The agony of uncertainty

In recent weeks, three mysteries involving missing Israelis - all missing for less time than Guy Hever - have been solved. In the United States, the bodies of Ben Werzberger and Adar Ne'eman, whose killing was apparently drug-related, were discovered. The body of missing yeshiva student Eliezer Zussia Klughaft was found in the Meron area, and in the Golan Heights, the body of kibbutznik Ira Gurevich was found - four years after his disappearance.

Rina Hever: "It's possible that this is what will happen in our case, too, but in the meantime, the only fact about Guy is that there are no facts."

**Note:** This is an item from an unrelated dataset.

0.2332, 0.995], ["Ge", 0.722, 0.0626, 0.9867], ["Ge", 0.456, 0.7702, 0.9977], ["Ge", 0.7638, 0.4851, 0.01], ["O", 0.5697, 0.0139, 0.8888], ["O", 0.0793, 0.9691, 0.8954], ["Ta", 0.6955, 0.476, 0.8589], ["O", 0.5883, 0.966, 0.5008], ["Ta", 0.0738, 0.0792, 0.56], ["Ta", 0.124, 0.6049, 0.9153], ["O", 0.2508, 0.1761, 0.8916], ["O", 0.8692, 0.3993, 0.9802], ["O", 0.3826, 0.8994, 0.7956], ["O", 0.9277, 0.6642, 0.7042], ["Zr", 0.0381, 0.7495, 0.6592], ["Zr", 0.604, 0.8503, 0.8709], ["O", 0.9581, 0.0371, 0.5088], ["Zr", 0.9842, 0.9947, 0.8383], ["O", 0.2658, 0.69, 0.8052], ["O", 0.1484, 0.4962, 0.7798], ["Zr", 0.7924, 0.7674, 0.6083], ["O", 0.7736, 0.3224, 0.8837], ["O", 0.637, 0.3828, 0.8141], ["Ta", 0.2994, 0.5318, 0.8], ["O", 0.2739, 0.9242, 0.7149], ["O", 0.8686, 0.8787, 0.6532], ["Zr", 0.3726, 0.9422, 0.5601], ["O", 0.7569, 0.172, 0.748], ["O", 0.013, 0.6914, 0.884], ["O", 0.909, 0.8399, 0.8131], ["O", 0.6904, 0.6219, 0.8257], ["O", 0.2961, 0.408, 0.5623], ["O", 0.4164, 0.5724, 0.607], ["Ta", 0.504, 0.6334, 0.5626], ["Ta", 0.3292, 0.2348, 0.5602], ["O", 0.0247, 0.3738, 0.7242], ["O", 0.5244, 0.0104, 0.5876], ["O", 0.5611, 0.5035, 0.8905], ["O", 0.2611, 0.6385, 0.4851], ["O", 0.993, 0.1615, 0.8711], ["O", 0.9079, 0.2004, 0.6702], ["O", 0.8284, 0.4701, 0.7503], ["Ta", 0.4118, 0.1102, 0.8977], ["O", 0.067, 0.4786, 0.4954], ["O", 0.3165, 0.495, 0.8557], ["O", 0.2996, 0.1173, 0.7654], ["Ta", 0.3797, 0.2263, 0.7295], ["O", 0.4129, 0.0863, 0.695], ["Zr", 0.1439, 0.0061, 0.755], ["O", 0.6121, 0.5604, 0.7272], ["O", 0.6564, 0.6645, 0.5765], ["O", 0.5135, 0.8188, 0.7286], ["O", 0.7094, 0.6014, 0.9774], ["O", 0.7658, 0.0723, 0.8354], ["O", 0.3307, 0.9128, 0.6189], ["O", 0.4566, 0.6712, 0.9553], ["O", 0.8067, 0.8708, 0.4744], ["O", 0.4803, 0.5359, 0.5121], ["O", 0.465, 0.7412, 0.8639], ["Zr", 0.7492, 0.2582, 0.6911], ["Zr", 0.955, 0.342, 0.8714], ["Ta", 0.4245, 0.9501, 0.7422], ["O", 0.8803, 0.794, 0.969], ["O", 0.638, 0.8651, 0.8073], ["O", 0.7805, 0.0619, 0.9342], ["Zr", 0.0844, 0.2794, 0.6771], ["O", 0.4346, 0.7754, 0.5513], ["Ta", 0.1128, 0.1172, 0.9165], ["O", 0.8784, 0.4861, 0.8367], ["O", 0.96, 0.6425, 0.7861], ["O", 0.8084, 0.9327, 0.7469], ["O", 0.1558, 0.2188, 0.5493], ["O", 0.1375, 0.3943, 0.6353], ["O", 0.5444, 0.291, 0.7206], ["Ta", 0.5994, 0.1514, 0.5911], ["O", 0.1451, 0.9234, 0.8167], ["O", 0.1769, 0.6483, 0.655], ["Zr", 0.9658, 0.0276, 0.6513], ["O", 0.1836, 0.9633, 0.5535], ["O", 0.112, 0.1225, 0.6227], ["O", 0.3498, 0.8775, 0.9802], ["O", 0.1713, 0.5894, 0.5627], ["O", 0.6594, 0.1795, 0.6459], ["Ta", 0.9807, 0.4555, 0.7752], ["O", 0.2832, 0.3508, 0.4857], ["Zr", 0.2821, 0.8336, 0.8442], ["O", 0.5039, 0.2704, 0.5689], ["Zr", 0.6924, 0.1538, 0.8894], ["O", 0.0017, 0.3251, 0.8112], ["O", 0.762, 0.8889, 0.5605], ["O", 0.269, 0.5233, 0.9428], ["O", 0.5553, 0.0522, 0.7624], ["O", 0.6272, 0.8061, 0.9365], ["O", 0.76, 0.4253, 0.6736], ["Ta", 0.7683, 0.5744, 0.7018], ["O", 0.7422, 0.1293, 0.4746], ["O", 0.5261, 0.2225, 0.8798], ["O", 0.1714, 0.0662, 0.9698], ["O", 0.1075, 0.0989, 0.7009], ["O", 0.0022, 0.0724, 0.7848], ["O", 0.4159, 0.1258, 0.955], ["Zr", 0.5902, 0.714, 0.7736], ["O", 0.7937, 0.5832, 0.9001], ["Ta", 0.9083, 0.7847, 0.7535], ["Zr", 0.237, 0.5277, 0.6162], ["O", 0.2661, 0.2801, 0.6947], ["O", 0.9325, 0.0431, 0.5902], ["O", 0.7794, 0.7991, 0.8803], ["O", 0.2474, 0.7041, 0.8931], ["O", 0.0737, 0.6437, 0.9703], ["O", 0.9479, 0.6979, 0.6081], ["O", 0.8764, 0.3551, 0.4694], ["O", 0.6449, 0.6584, 0.4725], ["O", 0.1348, 0.1395, 0.4675], ["Zr", 0.55, 0.4259, 0.7626], ["O", 0.7249, 0.1265, 0.5559], ["O", 0.3769, 0.8726, 0.4749], ["O", 0.0396, 0.8588, 0.7291], ["O", 0.751, 0.7137, 0.7466], ["O", 0.3767, 0.3742, 0.769], ["O", 0.3681, 0.1052, 0.5262], ["Zr", 0.2551, 0.0276, 0.6547], ["O", 0.4069, 0.3608, 0.9767], ["O", 0.3506, 0.9625, 0.8813], ["O", 0.0175, 0.2453, 0.9433], ["O", 0.3295, 0.1584, 0.611], ["O", 0.7258, 0.6706, 0.6571], ["O", 0.1053, 0.9103, 0.6484], ["Ta", 0.7612, 0.7163, 0.9374], ["Zr", 0.8764, 0.674, 0.8447], ["Ta", 0.7154, 0.0364, 0.7775], ["O", 0.6271, 0.1871, 0.9705], ["Ta", 0.7529, 0.9921, 0.5149], ["O", 0.0683, 0.4582, 0.8967], ["Zr", 0.411, 0.6001, 0.9016], ["Ta", 0.2201, 0.5007, 0.5158], ["O", 0.4644, 0.5806, 0.785]]}, "structure_after_r2scan": {"lattice_angstrom": [[11.361, 0.0, 0.0], [0.0, 11.361, 0.0], [0.0, 0.0, 31.592]], "sites_fractional": [["Ge", 0.0128, 0.04, 0.4539], ["Ge", 0.2339, 0.2444, 0.4473], ["Ge", 0.9769, 0.4566, 0.4479], ["Ge", 0.2763, 0.7624, 0.4461], ["Ge", 0.4861, 0.9671, 0.4519], ["Ge", 0.7716, 0.2555, 0.443], ["Ge", 0.5266, 0.5495, 0.4578], ["Ge", 0.7357, 0.7518, 0.4444], ["Ge", 0.1237, 0.3715, 0.4001], ["Ge", 0.3814, 0.125, 0.4107], ["Ge", 0.1184, 0.8787, 0.4123], ["Ge", 0.3879, 0.6298, 0.4027], ["Ge", 0.6205, 0.3826, 0.4124], ["Ge", 0.8832, 0.1274, 0.399], ["Ge", 0.6182, 0.8744, 0.3995], ["Ge", 0.8783, 0.6228, 0.4093], ["Ge", 0.0035, 0.2505, 0.3551], ["Ge", 0.2501, 0.0005, 0.3638], ["Ge", 0.0014, 0.7505, 0.3628], ["Ge", 0.2533, 0.5033, 0.3599], ["Ge", 0.5009, 0.2531, 0.3632], ["Ge", 0.7507, 0.0008, 0.3586], ["Ge", 0.5012, 0.75, 0.3553], ["Ge", 0.7483, 0.5009, 0.3628], ["Ge", 0.125, 0.125, 0.3147], ["Ge", 0.375, 0.375, 0.3147], ["Ge", 0.125, 0.625, 0.3147], ["Ge", 0.375, 0.875, 0.3147], ["Ge", 0.625, 0.125, 0.3147], ["Ge", 0.875, 0.375, 0.3147], ["Ge", 0.625, 0.625, 0.3147], ["Ge", 0.875, 0.875, 0.3147], ["Ge", 0.0, 0.0, 0.2697], ["Ge", 0.25, 0.25, 0.2697], ["Ge", 0.0, 0.5, 0.2697], ["Ge", 0.25, 0.75, 0.2697], ["Ge", 0.5, 0.0, 0.2697], ["Ge", 0.75, 0.25, 0.2697], ["Ge", 0.5, 0.5, 0.2697], ["Ge", 0.75, 0.75, 0.2697], ["Ge", 0.125, 0.375, 0.2248], ["Ge", 0.375, 0.125, 0.2248], ["Ge", 0.125, 0.875, 0.2248], ["Ge", 0.375, 0.625, 0.2248], ["Ge", 0.625, 0.375, 0.2248], ["Ge", 0.875, 0.125, 0.2248], ["Ge", 0.625, 0.875, 0.2248], ["Ge", 0.875, 0.625, 0.2248], ["Ge", 0.0, 0.25, 0.1798], ["Ge", 0.25, 0.0, 0.1798], ["Ge", 0.0, 0.75, 0.1798], ["Ge", 0.25, 0.5, 0.1798], ["Ge", 0.5, 0.25, 0.1798], ["Ge", 0.75, 0.0, 0.1798], ["Ge", 0.5, 0.75, 0.1798], ["Ge", 0.75, 0.5, 0.1798], ["Ge", 0.125, 0.125, 0.1349], ["Ge", 0.375, 0.375, 0.1349], ["Ge", 0.125, 0.625, 0.1349], ["Ge", 0.375, 0.875, 0.1349], ["Ge", 0.625, 0.125, 0.1349], ["Ge", 0.875, 0.375, 0.1349], ["Ge", 0.625, 0.625, 0.1349], ["Ge", 0.875, 0.875, 0.1349], ["Ge", 0.994, 0.0031, 0.0875], ["Ge", 0.2464, 0.2513, 0.0891], ["Ge", 0.0112, 0.4943, 0.0909], ["Ge", 0.2444, 0.7465, 0.0896], ["Ge", 0.5054, 0.9957, 0.0892], ["Ge", 0.7463, 0.2521, 0.0896], ["Ge", 0.5011, 0.5003, 0.09], ["Ge", 0.743, 0.759, 0.0879], ["Ge", 0.1317, 0.377, 0.039], ["Ge", 0.3734, 0.1199, 0.049], ["Ge", 0.1149, 0.8685, 0.0443], ["Ge", 0.3735, 0.6223, 0.0455], ["Ge", 0.6107, 0.3641, 0.0444], ["Ge", 0.8687, 0.1349, 0.0408], ["Ge", 0.6207, 0.8856, 0.0335], ["Ge", 0.8741, 0.6177, 0.0541], ["Ge", 0.9693, 0.287, 0.9976], ["Ge", 0.2605, 0.9816, 0.0059], ["Ge", 0.9834, 0.7336, 0.0041], ["Ge", 0.2953, 0.4684, 0.9953], ["Ge", 0.4821, 0.233, 0.9961], ["Ge", 0.7208, 0.0622, 0.9873], ["Ge", 0.4583, 0.7689, 0.997], ["Ge", 0.7616, 0.4845, 0.0113], ["O", 0.5636, 0.0154, 0.8941], ["O", 0.07, 0.9679, 0.8949], ["Ta", 0.6824, 0.4757, 0.858], ["O", 0.5756, 0.972, 0.4987], ["Ta", 0.0568, 0.0841, 0.5587], ["Ta", 0.1142, 0.5997, 0.9142], ["O", 0.2421, 0.1731, 0.8918], ["O", 0.865, 0.3968, 0.9815], ["O", 0.3651, 0.8929, 0.7933], ["O", 0.9063, 0.6702, 0.7034], ["Zr", 0.0187, 0.7567, 0.6587], ["Zr", 0.5884, 0.8524, 0.873], ["O", 0.9518, 0.039, 0.5074], ["Zr", 0.974, 0.9941, 0.8385], ["O", 0.2469, 0.689, 0.8065], ["O", 0.129, 0.4951, 0.7826], ["Zr", 0.7725, 0.7764, 0.608], ["O", 0.7618, 0.3234, 0.8831], ["O", 0.6219, 0.3839, 0.8132], ["Ta", 0.2817, 0.5312, 0.8008], ["O", 0.2579, 0.9275, 0.7137], ["O", 0.8509, 0.8865, 0.6532], ["Zr", 0.3564, 0.9525, 0.5616], ["O", 0.737, 0.1742, 0.7471], ["O", 0.0024, 0.6861, 0.883], ["O", 0.8964, 0.8403, 0.8136], ["O", 0.676, 0.6219, 0.825], ["O", 0.2824, 0.4125, 0.5628], ["O", 0.4014, 0.5833, 0.6057], ["Ta", 0.4859, 0.6438, 0.5607], ["Ta", 0.3145, 0.239, 0.5561], ["O", 0.0105, 0.3834, 0.7219], ["O", 0.5117, 0.0153, 0.5871], ["O", 0.5481, 0.5015, 0.8898], ["O", 0.2473, 0.6397, 0.4813], ["O", 0.9845, 0.1617, 0.8712], ["O", 0.8908, 0.2081, 0.6701], ["O", 0.8092, 0.4722, 0.7486], ["Ta", 0.4045, 0.1109, 0.8981], ["O", 0.0638, 0.4743, 0.4947], ["O", 0.2993, 0.4949, 0.8565], ["O", 0.2827, 0.1184, 0.7647], ["Ta", 0.3632, 0.2271, 0.729], ["O", 0.3976, 0.0889, 0.6942], ["Zr", 0.1269, 0.0073, 0.7539], ["O", 0.5919, 0.5659, 0.7273], ["O", 0.6371, 0.6748, 0.5753], ["O", 0.502, 0.822, 0.728], ["O", 0.705, 0.5993, 0.978], ["O", 0.7482, 0.0767, 0.8355], ["O", 0.3159, 0.916, 0.6202], ["O", 0.4496, 0.6664, 0.9552], ["O", 0.7924, 0.8695, 0.4757], ["O", 0.4597, 0.5439, 0.5104], ["O", 0.4544, 0.7388, 0.864], ["Zr", 0.7318, 0.2654, 0.6903], ["Zr", 0.9425, 0.3399, 0.8689], ["Ta", 0.4091, 0.9504, 0.7411], ["O", 0.8743, 0.7918, 0.9683], ["O", 0.6199, 0.8677, 0.8091], ["O", 0.7793, 0.062, 0.9349], ["Zr", 0.0693, 0.2848, 0.6752], ["O", 0.4159, 0.7861, 0.5499], ["Ta", 0.1049, 0.1151, 0.9174], ["O", 0.8639, 0.4876, 0.8362], ["O", 0.9413, 0.6436, 0.7849], ["O", 0.7902, 0.9356, 0.7486], ["O", 0.1392, 0.2223, 0.548], ["O", 0.123, 0.4023, 0.6347], ["O", 0.5272, 0.2952, 0.7205], ["Ta", 0.5848, 0.1574, 0.5896], ["O", 0.1329, 0.9243, 0.8159], ["O", 0.1566, 0.6547, 0.6532], ["Zr", 0.9489, 0.0355, 0.651], ["O", 0.1679, 0.9693, 0.5544], ["O", 0.0957, 0.1322, 0.6233], ["O", 0.3534, 0.8774, 0.9799], ["O", 0.164, 0.5966, 0.56], ["O", 0.644, 0.1878, 0.6446], ["Ta", 0.9612, 0.4569, 0.7735], ["O", 0.2792, 0.3412, 0.4893], ["Zr", 0.2679, 0.8339, 0.8443], ["O", 0.4875, 0.2732, 0.5659], ["Zr", 0.6838, 0.1541, 0.8917], ["O", 0.9762, 0.3222, 0.8077], ["O", 0.7477, 0.8986, 0.5609], ["O", 0.2596, 0.5204, 0.9431], ["O", 0.5352, 0.0556, 0.7636], ["O", 0.6157, 0.8051, 0.9382], ["O", 0.7381, 0.4326, 0.6722], ["Ta", 0.7464, 0.5812, 0.7008], ["O", 0.7388, 0.1324, 0.4744], ["O", 0.5166, 0.2212, 0.8792], ["O", 0.1712, 0.058, 0.9683], ["O", 0.0885, 0.1017, 0.7008], ["O", 0.9883, 0.073, 0.7851], ["O", 0.4086, 0.1288, 0.9553], ["Zr", 0.5717, 0.7177, 0.775], ["O", 0.7784, 0.5844, 0.8996], ["Ta", 0.8894, 0.7877, 0.7534], ["Zr", 0.2231, 0.5355, 0.6147], ["O", 0.2504, 0.2793, 0.6933], ["O", 0.9167, 0.0512, 0.5899], ["O", 0.7639, 0.7989, 0.8806], ["O", 0.2364, 0.7039, 0.8936], ["O", 0.063, 0.6386, 0.9689], ["O", 0.9271, 0.7055, 0.6079], ["O", 0.8729, 0.3549, 0.4683], ["O", 0.6328, 0.6591, 0.4725], ["O", 0.1292, 0.1391, 0.4656], ["Zr", 0.5325, 0.4296, 0.7624], ["O", 0.7088, 0.1325, 0.5544], ["O", 0.3682, 0.8728, 0.4709], ["O", 0.0212, 0.8614, 0.7284], ["O", 0.7323, 0.7173, 0.747], ["O", 0.359, 0.3762, 0.7686], ["O", 0.3524, 0.1075, 0.5227], ["Zr", 0.2381, 0.0337, 0.6538], ["O", 0.3999, 0.3607, 0.978], ["O", 0.3498, 0.9615, 0.8784], ["O", 0.0115, 0.2382, 0.9461], ["O", 0.313, 0.155, 0.6063], ["O", 0.7035, 0.6792, 0.657], ["O", 0.0876, 0.9171, 0.6474], ["Ta", 0.751, 0.7156, 0.9381], ["Zr", 0.8627, 0.6749, 0.8447], ["Ta", 0.6968, 0.0412, 0.778], ["O", 0.6225, 0.1833, 0.9705], ["Ta", 0.7384, 0.9959, 0.5133], ["O", 0.0565, 0.4528, 0.8954], ["Zr", 0.3996, 0.5984, 0.9018], ["Ta", 0.2146, 0.504, 0.5143], ["O", 0.4463, 0.5824, 0.7855]]}, "definitions": "The barrier for holes is the channel's valence edge less the insulator's, and that for electrons is the insulator's conduction edge less the channel's. By our own rule, the glass's valence edge passes over one filled level for every 20 anions, which in oxides usually puts it 0.2 to 0.7 eV under the highest, and with nitrogen can put it further. Its conduction edge passes over up to as many empty levels that are spread over fewer than ten atoms.", "run_times": ["r²SCAN and HSE06 on the channel's crystal in our DFT code (8 atoms): 44 s on 16 vCPUs (Intel Xeon).", "melt, quench and vibrations of the glass with PET-MAD, 6 runs (104 atoms): 978 to 2,252 s each on 4 vCPUs (AMD EPYC, Intel Xeon).", "r²SCAN relaxation of the glass in our DFT code, 6 runs (104 atoms): 138 to 628 s each on 16 vCPUs (AMD EPYC, Intel Xeon).", "levels of the glass in our DFT code, once with HSE06 and twice with dielectric-dependent PBE0, 6 runs (104 atoms): 210 to 450 s each on 16 vCPUs (AMD EPYC).", "melt and quench of the insulator on the channel with PET-MAD, 10 runs (221 atoms): 665 to 1,558 s each on 16 vCPUs (AMD EPYC, Intel Xeon).", "r²SCAN relaxation of the stack in our DFT code, 10 runs (221 atoms): 251 to 601 s each on 16 vCPUs (AMD EPYC, Intel Xeon)."]}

Deep down, do you hope for Guy's remains to be discovered soon? It would release you from having to live in the shadow of uncertainty.

"What a question! No one should interpret this to say that I hope that my son is dead, but there is nothing worse than uncertainty. Uncertainty is a fiendish thing. It's physical. It makes it hard to breathe. One second you have hope, and the next second you're depressed. We weren't born with the ability to process uncertainty. It's not in our hard drive. We need certainty, even if it's the worst thing - because at least then we can come up with a strategy for how to deal with it, to start to recover. At the same time, I presume that if he is alive, he's not exactly enjoying himself. Of course, my dream is that he is not suffering, but to be realistic about it - there are no good choices here."